Already, 36 people have been killed in the flooding, sparked by unusually heavy rains that have been falling for two months on 10 of Brazil's 26 states, an area stretching from the normally wet rainforest to coastal states known for lengthy droughts. Meteorologists blame an Atlantic Ocean weather system that typically moves on by April.

They forecast weeks more of the same.

Downriver from Santos's home in the town of Sao Miguel de Rosario, adults waded through waist-deep, muddy water covering the main road - though they kept children in boats to protect them from rattlesnakes and anacondas swimming nearby.

Also driven from their burrows and swimming through the water were rodent-eating reptiles known as a "worm lizards" that look like giant white earthworms.

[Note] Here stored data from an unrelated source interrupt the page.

Relaxed structures: VTaC2

One point defect at a time was put into VTaC2: V vacancy (6-fold site); Ta vacancy (site 1 of 3); C interstitial. The perfect cell has 36 atoms. Its lattice was held, and the atoms relaxed.

A neutral V vacancy (6-fold site) in VTaC2 (P3), 36-atom cell, relaxed in r2SCAN:
{"group": "R3", "cell": {"a": 8.97, "c": 17.428}, "sites": [["C", "9b", 0.0364, 0.8477, 0.7467], ["C", "9b", 0.0467, 0.8521, 0.5865], ["C", "9b", 0.0703, 0.8752, 0.2526], ["C", "9b", 0.0749, 0.876, 0.4123], ["C", "9b", 0.092, 0.5259, 0.5666], ["C", "9b", 0.0982, 0.5374, 0.7606], ["Ta", "3a", 0, 0, 0.1625], ["Ta", "3a", 0, 0, 0.4985], ["Ta", "3a", 0, 0, 0.8406], ["Ta", "9b", 0.001, 0.6398, 0.6659], ["Ta", "9b", 0.0081, 0.672, 0.1653], ["V", "3a", 0, 0, 0.3309], ["V", "3a", 0, 0, 0.6689], ["V", "9b", 0.0407, 0.3639, 0.4145], ["V", "9b", 0.0419, 0.3583, 0.2618]]}

A neutral V vacancy (6-fold site) in VTaC2 (P3), 36-atom cell, relaxed in PBEsol:
{"group": "R3", "cell": {"a": 8.901, "c": 17.371}, "sites": [["C", "9b", 0.0319, 0.8454, 0.4135], ["C", "9b", 0.0396, 0.8489, 0.254], ["C", "9b", 0.0688, 0.8744, 0.9194], ["C", "9b", 0.0738, 0.8754, 0.0783], ["C", "9b", 0.0882, 0.5207, 0.2319], ["C", "9b", 0.0982, 0.535, 0.4265], ["Ta", "3a", 0, 0, 0.1652], ["Ta", "3a", 0, 0, 0.5068], ["Ta", "3a", 0, 0, 0.8285], ["Ta", "9b", 0.0032, 0.6386, 0.3325], ["Ta", "9b", 0.009, 0.6734, 0.8319], ["V", "3a", 0, 0, 0.3359], ["V", "3a", 0, 0, 0.9975], ["V", "9b", 0.0459, 0.3686, 0.0842], ["V", "9b", 0.0496, 0.3646, 0.9276]]}

A neutral Ta vacancy (site 1 of 3) in VTaC2 (P3), 36-atom cell, relaxed in r2SCAN:
{"group": "R3", "cell": {"a": 8.97, "c": 17.428}, "sites": [["C", "9b", 0.0745, 0.2075, 0.7445], ["C", "9b", 0.0747, 0.2085, 0.922], ["C", "9b", 0.0775, 0.2103, 0.0825], ["C", "9b", 0.0804, 0.2088, 0.5841], ["C", "9b", 0.0943, 0.2218, 0.254], ["C", "9b", 0.0965, 0.2217, 0.4118], ["Ta", "3a", 0, 0, 0.0038], ["Ta", "3a", 0, 0, 0.1783], ["Ta", "3a", 0, 0, 0.488], ["Ta", "3a", 0, 0, 0.6621], ["Ta", "3a", 0, 0, 0.8329], ["Ta", "9b", 0.0022, 0.3349, 0.5003], ["V", "9b", 0.0004, 0.6734, 0.9056], ["V", "9b", 0.002, 0.3398, 0.0004], ["V", "9b", 0.0071, 0.6694, 0.7619]]}

A neutral Ta vacancy (site 1 of 3) in VTaC2 (P3), 36-atom cell, relaxed in PBEsol:
{"group": "R3", "cell": {"a": 8.901, "c": 17.371}, "sites": [["C", "9b", 0.0726, 0.2075, 0.2547], ["C", "9b", 0.0728, 0.2061, 0.0788], ["C", "9b", 0.0737, 0.2079, 0.416], ["C", "9b", 0.0795, 0.2077, 0.9169], ["C", "9b", 0.0898, 0.2188, 0.5893], ["C", "9b", 0.0946, 0.2208, 0.7434], ["Ta", "3a", 0, 0, 0.1663], ["Ta", "3a", 0, 0, 0.3361], ["Ta", "3a", 0, 0, 0.5091], ["Ta", "3a", 0, 0, 0.8247], ["Ta", "3a", 0, 0, 0.9968], ["Ta", "9b", 0.0017, 0.3345, 0.8335], ["V", "9b", 0.0025, 0.6733, 0.2406], ["V", "9b", 0.0032, 0.3342, 0.6668], ["V", "9b", 0.0075, 0.6679, 0.0935]]}

A neutral C interstitial in VTaC2 (P3), 36-atom cell, relaxed in r2SCAN:
37
Lattice="-2.5893 -4.4849 -5.8095 -5.1787 0 5.8095 -2.5893 4.4849 -5.8095" pbc="T T T"
V -5.082 -0.11 -10.052
V -5.15 0.012 -7.443
C -6.159 -1.657 -7.236
C -8.313 -0.038 -7.227
C -3.589 2.751 -7.212
C -3.489 -2.826 -7.112
C -3.079 -3.344 -5.804
Ta -7.767 1.487 -5.815
V -5.146 2.985 -5.808
C -3.493 -2.808 -4.499
C -6.128 1.756 -4.461
C -6.153 -1.648 -4.381
C -8.318 -0.053 -4.407
C -3.221 -0.02 -4.38
C -3.574 2.749 -4.412
V -5.172 0.036 -4.14
Ta -5.142 -2.983 -2.904
Ta -7.732 -1.497 -2.905
Ta -2.569 -1.496 -2.895
Ta -7.735 1.494 -2.908
Ta -2.57 1.486 -2.901
Ta -5.147 2.99 -2.918
V -5.157 0.015 -1.648
C -3.537 -2.752 -1.414
C -6.145 -1.666 -1.401
C -8.375 -0.023 -1.425
C -3.203 -0.039 -1.388
C -6.125 1.763 -1.394
V -7.635 -1.375 0.012
Ta -7.733 1.476 0.001
Ta -2.705 1.502 0.006
V -5.166 2.98 -0.021
C -6.158 -1.665 1.405
C -3.184 -0.028 1.397
C -6.11 1.704 1.432
V -5.142 -0.002 1.63
V -5.085 -0.117 4.249

A neutral C interstitial in VTaC2 (P3), 36-atom cell, relaxed in PBEsol:
37
Lattice="-2.5694 -4.4504 -5.7903 -5.1389 0 5.7903 -2.5694 4.4504 -5.7903" pbc="T T T"
V -5.027 -0.151 -10.06
V -5.115 0.028 -7.374
C -6.11 -1.645 -7.215
C -8.227 -0.031 -7.21
C -3.595 2.698 -7.194
C -3.446 -2.812 -7.095
C -3.039 -3.34 -5.787
Ta -7.711 1.477 -5.797
V -5.108 2.959 -5.796
C -3.452 -2.793 -4.485
C -6.105 -1.633 -4.37
C -8.228 -0.05 -4.383
C -3.191 -0.027 -4.372
C -6.093 1.758 -4.437
C -3.573 2.7 -4.389
V -5.136 0.049 -4.134
Ta -5.097 -2.96 -2.901
Ta -7.667 -1.488 -2.884
Ta -2.552 -1.49 -2.897
Ta -7.68 1.482 -2.903
Ta -2.547 1.469 -2.883
Ta -5.109 2.968 -2.911
V -5.123 0.032 -1.591
C -3.525 -2.704 -1.41
C -6.098 -1.648 -1.397
C -8.301 -0.031 -1.418
C -3.172 -0.04 -1.389
C -6.102 1.793 -1.39
V -7.593 -1.358 0.007
Ta -7.68 1.472 0.003
Ta -2.679 1.494 0.003
V -5.128 2.962 -0.012
C -6.116 -1.655 1.398
C -3.149 -0.028 1.393
C -6.075 1.725 1.422
V -5.106 0.007 1.557
V -5.028 -0.161 4.281

Relaxed structures: Nb3IrNi2

In Nb3IrNi2, a fraction x of the Nb atoms was replaced by Ta. Every composition used one cell of 12 atoms with 6 of these sites, and the atoms and the lattice relaxed.

Nb3IrNi2 (P4/mmm), relaxed in SOGGA (VASP):
{"group": "P4/mmm", "cell": {"a": 2.765, "c": 11.235}, "sites": [["Ir", "1d", 0.5, 0.5, 0.5], ["Nb", "1a", 0, 0, 0], ["Nb", "2g", 0, 0, 0.3265], ["Ni", "2h", 0.5, 0.5, 0.1615]]}

Nb3IrNi2 (P4/mmm), relaxed in LDA (VASP):
{"group": "P4/mmm", "cell": {"a": 2.77, "c": 11.207}, "sites": [["Ir", "1d", 0.5, 0.5, 0.5], ["Nb", "1a", 0, 0, 0], ["Nb", "2g", 0, 0, 0.3253], ["Ni", "2h", 0.5, 0.5, 0.1609]]}

Nb3IrNi2 (P4/mmm), relaxed in HISS (our DFT code):
{"group": "P4/mmm", "cell": {"a": 2.766, "c": 11.372}, "sites": [["Ir", "1d", 0.5, 0.5, 0.5], ["Nb", "1a", 0, 0, 0], ["Nb", "2g", 0, 0, 0.3295], ["Ni", "2h", 0.5, 0.5, 0.1615]]}

TaNb2IrNi2 (I4/mmm), relaxed in PBEsol (our DFT code):
{"group": "I4/mmm", "cell": {"a": 3.937, "c": 22.429}, "sites": [["Ir", "4d", 0, 0.5, 0.25], ["Nb", "2a", 0, 0, 0], ["Nb", "2b", 0, 0, 0.5], ["Nb", "4e", 0, 0, 0.3374], ["Ni", "8g", 0, 0.5, 0.0812], ["Ta", "4e", 0, 0, 0.1635]]}

TaNb2IrNi2 (I4/mmm), relaxed in SOGGA (VASP):
{"group": "I4/mmm", "cell": {"a": 3.928, "c": 22.338}, "sites": [["Ir", "4d", 0, 0.5, 0.25], ["Nb", "2a", 0, 0, 0], ["Nb", "2b", 0, 0, 0.5], ["Nb", "4e", 0, 0, 0.3374], ["Ni", "8g", 0, 0.5, 0.0811], ["Ta", "4e", 0, 0, 0.1634]]}

TaNb2IrNi2 (I4/mmm), relaxed in HISS (our DFT code):
{"group": "I4/mmm", "cell": {"a": 3.933, "c": 22.558}, "sites": [["Ir", "4d", 0, 0.5, 0.25], ["Nb", "2a", 0, 0, 0], ["Nb", "2b", 0, 0, 0.5], ["Nb", "4e", 0, 0, 0.3373], ["Ni", "8g", 0, 0.5, 0.0809], ["Ta", "4e", 0, 0, 0.1659]]}

Ta2NbIrNi2 (I4mm), relaxed in PBEsol (our DFT code):
{"group": "I4mm", "cell": {"a": 3.949, "c": 22.307}, "sites": [["Ir", "4b", 0, 0.5, 0.2496], ["Nb", "2a", 0, 0, 0.4992], ["Nb", "2a", 0, 0, 0.838], ["Ni", "4b", 0, 0.5, 0.0812], ["Ni", "4b", 0, 0.5, 0.4194], ["Ta", "2a", 0, 0, 0.0009], ["Ta", "2a", 0, 0, 0.1628], ["Ta", "2a", 0, 0, 0.3361], ["Ta", "2a", 0, 0, 0.6626]]}

Ta2NbIrNi2 (I4mm), relaxed in SOGGA (VASP):
{"group": "I4mm", "cell": {"a": 3.942, "c": 22.227}, "sites": [["Ir", "4b", 0, 0.5, 0.2497], ["Nb", "2a", 0, 0, 0.4993], ["Nb", "2a", 0, 0, 0.8381], ["Ni", "4b", 0, 0.5, 0.0811], ["Ni", "4b", 0, 0.5, 0.4194], ["Ta", "2a", 0, 0, 0.0008], ["Ta", "2a", 0, 0, 0.1627], ["Ta", "2a", 0, 0, 0.3362], ["Ta", "2a", 0, 0, 0.6626]]}

Ta2NbIrNi2 (I4mm), relaxed in LDA (VASP):
{"group": "I4mm", "cell": {"a": 3.932, "c": 22.145}, "sites": [["Ir", "4b", 0, 0.5, 0.2494], ["Nb", "2a", 0, 0, 0.4987], ["Nb", "2a", 0, 0, 0.839], ["Ni", "4b", 0, 0.5, 0.0811], ["Ni", "4b", 0, 0.5, 0.4197], ["Ta", "2a", 0, 0, 0.0015], ["Ta", "2a", 0, 0, 0.1624], ["Ta", "2a", 0, 0, 0.3362], ["Ta", "2a", 0, 0, 0.6618]]}

Ta2NbIrNi2 (I4mm), relaxed in HSE06 (our DFT code):
{"group": "I4mm", "cell": {"a": 3.953, "c": 22.506}, "sites": [["Ir", "4b", 0, 0.5, 0.2496], ["Nb", "2a", 0, 0, 0.499], ["Nb", "2a", 0, 0, 0.8376], ["Ni", "4b", 0, 0.5, 0.0811], ["Ni", "4b", 0, 0.5, 0.4195], ["Ta", "2a", 0, 0, 0.0013], ["Ta", "2a", 0, 0, 0.1637], ["Ta", "2a", 0, 0, 0.3343], ["Ta", "2a", 0, 0, 0.6637]]}

Ta2NbIrNi2 (I4mm), relaxed in HISS (our DFT code):
{"group": "I4mm", "cell": {"a": 3.948, "c": 22.403}, "sites": [["Ir", "4b", 0, 0.5, 0.2496], ["Nb", "2a", 0, 0, 0.4994], ["Nb", "2a", 0, 0, 0.8378], ["Ni", "4b", 0, 0.5, 0.0808], ["Ni", "4b", 0, 0.5, 0.4198], ["Ta", "2a", 0, 0, 0.0011], ["Ta", "2a", 0, 0, 0.1632], ["Ta", "2a", 0, 0, 0.3339], ["Ta", "2a", 0, 0, 0.6642]]}

Ta5NbIr2Ni4 (I4/mmm), relaxed in PBEsol (our DFT code):
{"group": "I4/mmm", "cell": {"a": 3.952, "c": 22.271}, "sites": [["Ir", "4d", 0, 0.5, 0.25], ["Nb", "2b", 0, 0, 0.5], ["Ni", "8g", 0, 0.5, 0.0812], ["Ta", "2a", 0, 0, 0], ["Ta", "4e", 0, 0, 0.1625], ["Ta", "4e", 0, 0, 0.337]]}

Ta5NbIr2Ni4 (I4/mmm), relaxed in SOGGA (VASP):
{"group": "I4/mmm", "cell": {"a": 3.947, "c": 22.193}, "sites": [["Ir", "4d", 0, 0.5, 0.25], ["Nb", "2b", 0, 0, 0.5], ["Ni", "8g", 0, 0.5, 0.081], ["Ta", "2a", 0, 0, 0], ["Ta", "4e", 0, 0, 0.1624], ["Ta", "4e", 0, 0, 0.3371]]}

Ta5NbIr2Ni4 (I4/mmm), relaxed in HISS (our DFT code):
{"group": "I4/mmm", "cell": {"a": 3.956, "c": 22.317}, "sites": [["Ir", "4d", 0, 0.5, 0.25], ["Nb", "2b", 0, 0, 0.5], ["Ni", "8g", 0, 0.5, 0.0808], ["Ta", "2a", 0, 0, 0], ["Ta", "4e", 0, 0, 0.1632], ["Ta", "4e", 0, 0, 0.3357]]}

Ta3IrNi2 (P4/mmm), relaxed in r2SCAN (our DFT code):
{"group": "P4/mmm", "cell": {"a": 2.812, "c": 11.156}, "sites": [["Ir", "1d", 0.5, 0.5, 0.5], ["Ni", "2h", 0.5, 0.5, 0.1612], ["Ta", "1a", 0, 0, 0], ["Ta", "2g", 0, 0, 0.3257]]}

Ta3IrNi2 (P4/mmm), relaxed in PBEsol (our DFT code):
{"group": "P4/mmm", "cell": {"a": 2.798, "c": 11.111}, "sites": [["Ir", "1d", 0.5, 0.5, 0.5], ["Ni", "2h", 0.5, 0.5, 0.1612], ["Ta", "1a", 0, 0, 0], ["Ta", "2g", 0, 0, 0.3253]]}

Ta3IrNi2 (P4/mmm), relaxed in SOGGA (VASP):
{"group": "P4/mmm", "cell": {"a": 2.794, "c": 11.075}, "sites": [["Ir", "1d", 0.5, 0.5, 0.5], ["Ni", "2h", 0.5, 0.5, 0.1611], ["Ta", "1a", 0, 0, 0], ["Ta", "2g", 0, 0, 0.3252]]}

Ta3IrNi2 (P4/mmm), relaxed in HSE06 (our DFT code):
{"group": "P4/mmm", "cell": {"a": 2.81, "c": 11.15}, "sites": [["Ir", "1d", 0.5, 0.5, 0.5], ["Ni", "2h", 0.5, 0.5, 0.1605], ["Ta", "1a", 0, 0, 0], ["Ta", "2g", 0, 0, 0.3269]]}

Ta3IrNi2 (P4/mmm), relaxed in HISS (our DFT code):
{"group": "P4/mmm", "cell": {"a": 2.807, "c": 11.09}, "sites": [["Ir", "1d", 0.5, 0.5, 0.5], ["Ni", "2h", 0.5, 0.5, 0.1597], ["Ta", "1a", 0, 0, 0], ["Ta", "2g", 0, 0, 0.327]]}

"So far no one has been bitten here," Palmeiro da Costa said from a canoe.

Alligators swam through the city of Santarem, civil defense official Walkiria Coelho said. Scorpions congregated on the same high ground as people escaping the rising water. No injuries were reported.

But authorities worried about thousands of people isolated for days with little food or clean water, rushing aid to towns and cities. In some places, aid was stuck because there were no local workers to distribute it, said Major Wellington Soares Araujo, head of civil defense logistics in the hardest-hit state of Maranhao.

Rivers were still rising as much as a foot a day in Maranhao. The surging torrents wrecked bridges and made it too dangerous for relief workers to take boats onto some waterways. Globo TV said planes were unable to land in remote areas of Piaui state and roads were impassable.